Apodaca flatly denied Matt Martinez’s Nov. 18 allegations that the Foundation had paid salaries and other operational expenses from the $812,500 lawmakers appropriated in 2007 and 2008 solely for work on the fresco.
The nonprofit Foundation’s mission is to raise money for the Center, which is run by the N.M. Department of Cultural Affairs (DCA). The state fresco appropriations were sent directly to the Foundation to manage, rather than to the DCA or Center, records show.
Apodaca told reporters in November that the Foundation had used state fresco money for production of the painting, just as intended by lawmakers.
But Foundation and DCA documents obtained by Veritas New Mexico suggest that between 20 and 25 percent of the state fresco money actually went toward Foundation salaries – including Apodaca’s own.
Apodaca would not speak or schedule an interview with Veritas Wednesday. Apodaca had canceled previously scheduled interviews.
But in a Dec. 3 report to Stuart Ashman, who was then the DCA cabinet secretary, Apodaca appeared to acknowledge that money from the appropriations was used to reimburse the Foundation for lobbying, meals and Foundation salary expenses incurred between 2006 and 2008.
The two-page report’s cover letter indicates that $162,500 (or 20 percent) of the state money went to reimburse those expenses.
But the report’s second page, a set of tables summarizing those expenses, actually totals much more: $211,000, or more than 25 percent of the state’s fresco appropriations — including $90,000 for Apodaca’s time lobbying lawmakers, attending fundraising meetings and talking to national travel journalists.
The report also summarizes $25,000 in “hard costs,” including $12,000 in breakfasts and lunches with elected officials, travel journalists and “potential funders.”
No explanation for overdue audits
Santa Fe muralist Frederico Vigil recently completed the fresco after nearly a decade of work on the 4,000 square-foot interior walls of the Center’s cylindrical Torreon. But the building still needs lighting and visitor seating, Romero confirmed.
According to the Foundation’s IRS tax filings, Apodaca was paid $120,750 as Foundation chief executive officer and president in 2008, the latest year for which Foundation tax filings have been provided to the IRS.
Asked Wednesday for the Foundation’s tax returns for 2009 and 2010, Foundation Director of Development Kim Moss told Veritas extensions had been filed with the IRS pending completion of the Foundation’s annual audits.
No explanation was offered for the audit delays.
Nor has the Foundation explained the audit and tax filing delays to Center officials, according to interim Center director Gary P. Romero.
The Foundation’s support for the Center has waned sharply over the past year, since Martinez and Center officials began voicing concerns about the management of state grants for the Torreon fresco.
The current fiscal year’s support from the Foundation has been between $52,000 and $78,000 in grant money, Romero said Wednesday.
“Those are the numbers they’re reporting to us when we’ve tried to get them to tell us what’s going on,” Romero said.

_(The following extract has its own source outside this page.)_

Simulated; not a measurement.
{"formula": "La8Bi3Sb3", "space_group": "C2", "property": "relaxed structure and formation energy", "method": {"name": "r²SCAN+rVV10", "program": "dft"}, "notes": ["A learned potential took the relaxation's first steps, and DFT finished it. No distortion of lower symmetry was looked for, except any that an order of spins or orbitals brings, so the crystal may be unstable against one.", "The values with spin–orbit coupling rest on a further run, with no atom moved and the spins started along c. All the others leave it out.", "The hull is built from a list of measured and predicted phases of these elements, in the same method. Most of those were relaxed by a learned potential and then loosely by DFT, which in a few left the potential's cell as it was.", "Without spin–orbit coupling, which lowers free atoms of Tl, Pb, Bi and Po, the cohesive energy is too high.", "The states at the Fermi level are averaged over about 0.1 eV.", "A label such as La1 counts that element's sites, in the structure's order.", "The formation energy is relative to double hcp La, rhombohedral Bi and rhombohedral Sb.", "Our list of phases has no other structure of this formula, so none was compared.", "The relaxed crystal is itself among the listed phases, one from the Materials Project."], "caution": "Some of these results are doubtful; see the notes after them.", "values": {"formation_energy_eV_per_atom": -1.231, "energy_above_hull_meV_per_atom": 13, "cohesive_energy_eV_per_atom": 4.79, "band_gap_eV": 0.0, "states_at_fermi_level_per_eV_per_atom": 1.03, "unenhanced_sommerfeld_coefficient_mJ_per_K2_per_mol_of_atoms": 2.43, "density_g_per_cm3": 7.5, "volume_Å3_per_atom": 33.28, "magnetic_order": "ferromagnetic", "kind_of_order_is_decided_in_this_method": false, "net_moment_μB_per_formula_unit": 3.49, "formation_energy_with_spin_orbit_eV_per_atom": -1.224, "band_gap_with_spin_orbit_eV": 0.0, "states_at_fermi_level_with_spin_orbit_per_eV_per_atom": 1.0, "dimensions_of_bonding": 3, "is_polar": true, "nearest_neighbours_Å": {"La–Sb": 3.21, "La–Bi": 3.27}, "neighbours": {"La1 and La3": "3 Sb at 3.22 to 3.53 Å, 3 Bi at 3.27 to 3.54 Å and 3 La at 3.65 to 3.84 Å", "La2 and La4": "3 Sb at 3.21 to 3.53 Å, 3 Bi at 3.27 to 3.54 Å and 3 La at 3.70 to 3.89 Å", "Bi1 and Bi2": "8 La at 3.27 to 3.54 Å", "Sb1 and Sb2": "8 La at 3.21 to 3.53 Å"}, "lowest_mixture_of_other_formulas": [{"formula": "LaBi", "space_group": "Fm-3m", "share_of_atoms": 0.429, "formation_energy_eV_per_atom": -1.305, "structure_is_from": "the Materials Project"}, {"formula": "La2Sb", "space_group": "I4/mmm", "share_of_atoms": 0.321, "formation_energy_eV_per_atom": -1.091, "structure_is_from": "the Materials Project"}, {"formula": "La4Sb3", "space_group": "I-43d", "share_of_atoms": 0.25, "formation_energy_eV_per_atom": -1.338, "structure_is_from": "the Materials Project"}], "energy_above_that_mixture_meV_per_atom": 13}, "structure": {"cell": {"a": 13.811, "b": 9.764, "c": 9.751, "beta": 134.88}, "sites": [["La", "4c", 0.0729, 0, 0.395], ["La", "4c", 0.0751, 0.3627, 0.2596], ["La", "4c", 0.1744, 0.6094, 0.7402], ["La", "4c", 0.1808, 0.7539, 0.1128], ["Bi", "2a", 0, 0.0605, 0], ["Bi", "4c", 0.2481, 0.4309, 0.1209], ["Sb", "2b", 0, 0.3029, 0.5], ["Sb", "4c", 0.1235, 0.6821, 0.3717]], "relaxed_in": "r²SCAN+rVV10", "before_relaxation": {"source": "a calculated one from the Materials Project", "space_group": "C2", "cell": {"a": 13.858, "b": 9.798, "c": 9.789, "beta": 134.89}, "sites": [["La", "4c", 0.0735, 0, 0.3956], ["La", "4c", 0.0746, 0.3613, 0.2588], ["La", "4c", 0.1739, 0.6074, 0.7409], ["La", "4c", 0.1803, 0.7516, 0.1124], ["Bi", "2a", 0, 0.0579, 0], ["Bi", "4c", 0.2489, 0.4291, 0.1223], ["Sb", "2b", 0, 0.3026, 0.5], ["Sb", "4c", 0.124, 0.681, 0.3731]]}}, "notes_on_the_results": {"notes": ["The magnetic order is undecided, since the lowest states are too close to rank with confidence. DFT often gives a metal weak moments that the real one lacks, so this one's may not be real."], "on_the_method": {"known_error": "On compounds with a large volume per atom in our tests, it missed measured formation enthalpies by 0.06 eV per atom and volumes by 1.7% on average. Its competing phases and elements may have used any of our builds. Put on one zero, their energies agreed within 0.13 meV per atom in nine of ten, but about one magnetic run in fifty ended in another state."}}, "run_times": {"relaxation_and_ground_state": ["r²SCAN+rVV10 single point, 40 runs: from 39 s (14 atoms, 72 k-points, light settings) to 6.8 min (14 atoms, 72 k-points, spin-polarised, light settings) on 4 vCPUs, summing to 2.4 h.", "r²SCAN+rVV10 single point (14 atoms, 72 k-points, spin-polarised, light settings): 50 s on 16 vCPUs (AMD EPYC).", "r²SCAN+rVV10 single point, 3 runs (14 atoms, spin-polarised): from 4 s (72 k-points, light settings) to 7 s (192 k-points) on one H100 GPU, summing to 15 s.", "r²SCAN+rVV10 relaxation, 2 runs (14 atoms): 57 s (192 k-points, 4 steps) and 3.0 min (105 k-points, spin-polarised, 5 steps) on 16 vCPUs (Intel Xeon).", "r²SCAN+rVV10 single point, 9 runs (28 atoms, spin-polarised, light settings): from 8.3 min (50 k-points) to 69 min (48 k-points) on 4 vCPUs, summing to 3.7 h.", "r²SCAN+rVV10 single point with band energies (14 atoms, 192 k-points, bands at 171 k-points, spin-polarised): 4.5 min on 16 vCPUs (Intel Xeon).", "r²SCAN+rVV10 single point with density of states (14 atoms, 45 k-points, 360-point k-mesh for the density of states, spin-polarised): 6 s on one H100 GPU.", "r²SCAN+rVV10+SOC single point with density of states (14 atoms, 45 k-points, 360-point k-mesh for the density of states): 6.1 min on 16 vCPUs (AMD EPYC).", "Together these used 29 vCPU-hours and 21 s of an H100."]}}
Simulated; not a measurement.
{"formula": "Co2FeSi", "space_group": "Fm-3m", "property": "relaxed structure and ground state", "method": {"name": "rVV10", "program": "VASP 6.6.1", "in_general": "The crystal is relaxed with density functional theory in VASP, a plane-wave PAW code, using rVV10, a nonlocal van der Waals functional, with spin. DFT starts from a learned potential's guess (PET-MAD or PET-OMat) where that lies near the starting structure, and from the starting structure too where the guess goes far. A few collinear magnetic orders are tried wherever a moment survives, and the relaxation keeps the starting symmetry unless such an order lowers it. All this is at 0 K, for perfectly ordered crystals, without zero-point energy, spin–orbit coupling or a Hubbard U. VASP gives the energies, forces and stresses, and our own optimiser moves the atoms and the cell, with the stress corrected for the finite cutoff.", "caveats": ["This functional's exchange is a GGA's, which makes a magnetic insulator's gap far too narrow, or closes it. In our test rev-vdW-DF2 gave NiCl₂ 1.0 eV, where HSE06 gave 4.2."]}, "notes": ["This functional's exchange is a GGA's, which makes a magnetic insulator's gap far too narrow, or closes it. In our test rev-vdW-DF2 gave NiCl₂ 1.0 eV, where HSE06 gave 4.2."], "structure": {"cell": {"a": 5.643}, "sites": [["Co", "8c", 0.25, 0.25, 0.25], ["Fe", "4a", 0, 0, 0], ["Si", "4b", 0.5, 0.5, 0.5]], "relaxed_in": "rVV10", "starting_structure": "a calculated one from the Materials Project", "before_relaxation": {"space_group": "Fm-3m", "cell": {"a": 5.599}, "sites": [["Co", "8c", 0.25, 0.25, 0.25], ["Fe", "4a", 0, 0, 0], ["Si", "4b", 0.5, 0.5, 0.5]]}}, "values": {"volume_Å3_per_atom": 11.23, "density_g_per_cm3": 7.46, "formation_energy_eV_per_atom": -0.291, "band_gap_eV": 0.0, "magnetic_order": "ferromagnetic", "net_spin_moment_μB_per_formula_unit": 5.38, "largest_atomic_spin_moment_μB": 2.72}, "notes_on_the_results": {"notes": ["Relaxed Co₂FeSi: space group Fm-3m, 4 atoms in the primitive cell, 11.23 Å³ per atom, 7.46 g/cm³", "Neighbours: Co has 4 Si at 2.44 Å, 4 Fe at 2.44 Å and 6 Co at 2.82 Å. Fe has 8 Co at 2.44 Å and 6 Si at 2.82 Å. Si has 8 Co at 2.44 Å and 6 Fe at 2.82 Å. The shortest Fe–Fe distance is 3.99 Å and Si–Si 3.99 Å.", "Formation energy: −0.291 eV per atom, from ferromagnetic hcp Co (space group P6_3/mmc), ferromagnetic bcc Fe (space group Im-3m) and Si (space group Fd-3m).", "Magnetism: ferromagnetic, with a net moment of 5.38 μB per formula unit (μ₀M = 1.396 T). The moments within atomic spheres, whose radii are about 0.4 of each atom's shortest bond and so grow with it, are Co 1.35, Fe 2.72 μB.", "This is the lowest state found from nine collinear starts. On the structure relaxed from parallel spins, rougher runs with fewer k-points give the states these energies in meV per Co or Fe atom, by the share of pairs that are opposed: parallel, 0; 1/4 of Co–Fe at 2.45 Å and 1/3 of Co–Co at 2.82 Å (1.0 μB on Co), +78; 1/4 of Co–Fe at 2.45 Å and half of Co–Co at 2.82 Å (0.9 μB on Co), +90. With each relaxed and with the full k-points, the best other state of short period lies 85 meV per Co or Fe atom higher. An order that turns over less often, as with two layers up and two down, or unevenly, as with one spin in four, lies closer to parallel spins, at +70 meV per Co or Fe atom with the full k-points, but isn't counted as the best other state. The list leaves out further states, from +127 up.", "Band gap (rVV10): none, so it is a metal. The density of states at the Fermi level, averaged over about 0.1 eV, is 0.83 per eV per atom. Its spin polarisation is 55%, in favour of the minority spin."]}, "run_times": {"this_calculation": ["VASP, rVV10 single point, 11 runs: from 23 s to 9.6 min (both of those: 4 atoms, 8×8×8 k-mesh, spin-polarised, light settings) on 16 vCPUs, summing to 25 min.", "VASP, rVV10 single point, 2 runs (16 atoms, spin-polarised): 3.8 min (128 k-points, light settings) and 14 min (240 k-points) on 32 vCPUs.", "The learned potential PET-OMat, finite-difference Hessian to precondition DFT's relaxation, 6 runs: from 6 s (4 atoms) to 8 s (8 atoms) on 4 vCPUs (Intel Xeon), summing to 43 s.", "VASP, rVV10 relaxation, 5 runs (spin-polarised): from 2.3 min (4 atoms, 432 k-points, 3 steps) to 8.3 min (8 atoms, 216 k-points, 5 steps) on 16 vCPUs, summing to 28 min.", "VASP, rVV10 relaxation (16 atoms, 108 k-points, spin-polarised, 6 steps): 32 min on 32 vCPUs (Intel Xeon).", "VASP, rVV10 single point with band energies (4 atoms, 13×13×13 k-mesh, bands at 96 k-points, spin-polarised): 75 s on 16 vCPUs (AMD EPYC).", "Together these used 41 vCPU-hours."]}}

Director of Finance Patricia O’Brien is the most recent of four Foundation financial officers to serve over the past year and a half, Romero confirmed.
Apodaca dismissed Martinez’s allegations in November as bitter grapes.
Martinez made his first public allegations about the Foundation’s financial mismanagement Nov. 18, but had been raising similar concerns for more than a year before he was removed from the Center board by then-governor Bill Richardson, he told Veritas.
Martinez had served on the board for 14 years.
“He’s angry he was taken off the board,”Apodaca told reporters Nov. 18, while denying she had any involvement with Martinez’s removal from the board.
But in a Dec. 13 e-mail to Ashman, Apodaca suggested Richardson may have removed Martinez from the board as a favor to her.
“I think this guy (Matt) has had his 15 minutes of fame,” Apodaca wrote. “Nobody seems to know him but the Governor did tell someone just recently that he removed Matt for me (ouch).”
The Torreon Building is open to the public Sundays from noon to 4 p.m., Romero said.